THE leasing market for non-landed homes showed signs of recovery in the final quarter of 2009, going by Urban Redevelopment Authority numbers. Median rents saw their first quarter-on-quarter growth of 0.5 per cent following five quarters of continued decline from a peak in Q2 2008. The monthly median rent in Q4 2009 was $3.02 per sq ft. Occupancy rates also jumped, achieving 94.5 per cent in Q4 2009 – a level previously seen only in 2006/2007.

While these indicators may suggest a recovery in the leasing market, the strength and sustainability of this positive turn are yet to be ascertained.

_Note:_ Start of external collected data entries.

Computed values

Compound & Space group & System & Functional & Remark & Calculated band gap [eV] & experiment \\
\hline
monoclinic HfTeSe$_4$ & P2/m & two-dimensional structure, 2-layer & LDA & - & 1.0 & - \\
orthorhombic MgSnN$_2$ & Pna2$_1$ & (100) surface, film thickness 5.9 Å & HISS & - & 2.0 & bulk MgSnN2 (alloy, Fm-3m): band gap 2.3 eV \\
monoclinic Ga$_6$P$_5$Sb & Cm & (010) surface, film thickness 11.7 Å & r2SCAN+rVV10 & - & 0.7 & - \\
BiSBr & P21/m & - & GLLB-SC & - & 2.8 & BiSBr (Pnma): optical gap 1.96 eV (optical absorption) \\
tetragonal LaInOSe$_2$ & P4/nmm & (100) surface, film thickness 6.1 Å & HSE06 & - & 1.7 & - \\
monoclinic Sn$_2$Ge$_3$S$_2$Se$_3$ & Cm & (010) surface, film thickness 7.9 Å & HSE06 & - & 1.3 & - \\
monoclinic ScBi$_2$SbTe$_6$ & Pm & - & HISS & - & 1.1 & - \\
monoclinic MgHgPbGeAs$_4$ & C2 & - & MS2 & - & 0.0 & - \\
cubic TiWMoAl & F-43m & (110) surface, film thickness 8.8 Å & SOGGA & - & 0.0 & - \\
rhombohedral AuSb & R-3m & - & r2SCAN & - & 0.0 & - \\
tetragonal Fr$_4$HfTe$_4$ & I-42m & (110) surface, film thickness 10.9 Å & MS0 & - & 2.4 & - \\
orthorhombic Tl$_4$InI$_5$ & Immm & - & HSE06 & - & 2.5 & - \\
RhPt2B & Pmmn & (100) surface, 8.3 Å film & HSE12s & - & 0.0 & - \\
Cu2O3 & Fdd2 & (010) surface, 14.9 Å film & LDA & doubtful: the gap is so narrow that the bands may be crossed or inverted & 0.0 & - \\
orthorhombic TaPt$_2$Al$_5$ & Fmmm & - & r2SCAN & - & 0.0 & - \\
Cu2CdSiS4 & I-42m & (100) surface, 5.4 Å film & LDA & - & 0.9 & bulk Cu2CdSiS4 (wurtz-stannite, Pmn21): band gap 2.45 eV (300 K, indirect) \\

Overall, leasing demand has been rising over the years as a result of a boost in the foreign workforce. Singapore’s strategy to open its employment market to more foreigners has benefited the leasing market as this transient group looks for short-term housing in the private residential market. The population of Singapore has grown from 4.03 million in 2000 to 4.99 million in 2009. The number of foreigners grew in tandem from 754,500 in 2000 to 1.25 million in 2009.

On the back of better economic performance, the Ministry of Trade and Industry has revised its growth forecast for 2010 from a range of 3-5 per cent to 4.5-6.5 per cent. Job creation has improved, marked by the doubling of total employment from 14,000 in Q3 2009 to 37,500 in Q4 2009. The result is the creation of some 37,600 jobs for the whole of 2009 – a remarkable feat considering the economy was in a recession.

Although the number of foreigners employed has declined by 4,200 in 2009, there are still some 1.05 million of them working in Singapore. The job losses were mainly in the manufacturing sector. The construction and services industries, on the other hand, gained 19,700 and 10,400 new hires respectively.

Demand by industry

Anecdotally, leasing demand remains driven by the financial industry. This sector is making a strong rebound from the financial tsunami, with total employment in Q4 2009 turning a positive 3,000. This trend is expected to continue, further supported by recent poll results from the Business Expectations for the Services Sector Q4 2009 survey by the Department of Statistics. The financial services sector has the most positive outlook in terms of employment and general business expectations.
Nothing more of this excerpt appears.